- Exercise instructions -
Search the data for "VASP". Return each matching line.

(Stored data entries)
+++

Crystal record: FeCoPd4 (P4/mmm)

The starting structure is a calculated one from the Alexandria database (agm005753437).

Method
VASP relaxed the cell in r2SCAN, with PBE PAW potentials (Fe, Co, Pd), a 450 eV cutoff, Gaussian smearing of 0.1 eV. That geometry also served for GAM (VASP). A copy was also relaxed with PBEsol (VASP) and the machine-learned potential PET-OMat-S.

Computing times, on virtual CPUs of a shared Intel Xeon server
Method | k-points | One run
r2SCAN (VASP) | 13×13×3 | not given
PBEsol (VASP) | 13×13×3 | not given
GAM (VASP) | 13×13×3 | not given
PET-OMat-S | n/a | under 1 s on 1 CPU
PBEsol+DMFT (w2dynamics) | 12×12×4 | 14 min on 16 CPUs
One run is the wall time to compute the 6-atom cell from scratch, at fixed geometry with those k-points, plus any analysis of its bands, orbitals and charges, which differs between methods. DMFT's k-points and times are for primitive cells, which can have fewer atoms, and one run covers its bands and all the iterations of its loop.

GAM is a nonseparable gradient functional of the Minnesota family, made for molecules, including those with transition metals. The density of states is a broadened average over interpolated bands, and can be 20% or more from the value at the Fermi level itself. Bulk FeCoPd4 was computed with parallel spins. At its relaxed geometry under PBEsol, the lower of two antiparallel starts ends about 25 meV per magnetic atom higher, and no other order was tried.

Structure
The crystal is tetragonal (P4/mmm). Its primitive cell in extended XYZ format, in Å:
6
Lattice="2.7283 0 0 0 2.7283 0 0 0 11.2825" pbc="T T T"
Fe 0 0 0
Co 1.364 1.364 5.641
Pd 0 0 3.87
Pd 0 0 7.412
Pd 1.364 1.364 1.794
Pd 1.364 1.364 9.489

Stability
At 0 K, PBEsol finds no imaginary vibration at the zone centre.

Properties
Property | r2SCAN | PBEsol | PET-OMat-S | GAM
Formation energy (eV/atom) | −0.106 | −0.037 | −0.061 | n/a
Spin moment per atom (μB) | 1.10 | 1.06 | n/a | 1.08
Volume per atom (Å³) | 14.00 | 13.49 | 14.16 | n/a
Bulk modulus (GPa) | n/a | 202 | 139 | n/a
Density of states at E_F (states/eV per atom) | 0.63 | 0.86 | n/a | 0.91
Shear modulus (GPa) | n/a | 85 | 65 | n/a
Debye temperature from elasticity (K) | n/a | 387 | 342 | n/a
Highest phonon at Γ (cm⁻¹) | n/a | 262 | 243 | n/a

It has no band gap in r2SCAN, and the states at the Fermi level are mainly Pd d and Co d. Dynamical mean-field theory (PBEsol+DMFT in w2dynamics; U = 7.3 eV and J = 0.88 eV on Co d; U = 6.6 eV and J = 0.82 eV on Fe d; U = 5.1 eV and J = 0.7 eV on Pd d) describes the paramagnet at 600 K. Such results depend on U and J. The paramagnet is a bad metal, in which d electrons of Fe and Co scatter too strongly to form quasiparticles, so it has no mass enhancement. It has unscreened d moments of up to 2.9 μB.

+++

- Response to the exercise -
VASP relaxed the cell in r2SCAN, with PBE PAW potentials (Fe, Co, Pd), a 450 eV cutoff, Gaussian smearing of 0.1 eV. That geometry also served for GAM (VASP). A copy was also relaxed with PBEsol (VASP) and the machine-learned potential PET-OMat-S.
r2SCAN (VASP) | 13×13×3 | not given
PBEsol (VASP) | 13×13×3 | not given
GAM (VASP) | 13×13×3 | not given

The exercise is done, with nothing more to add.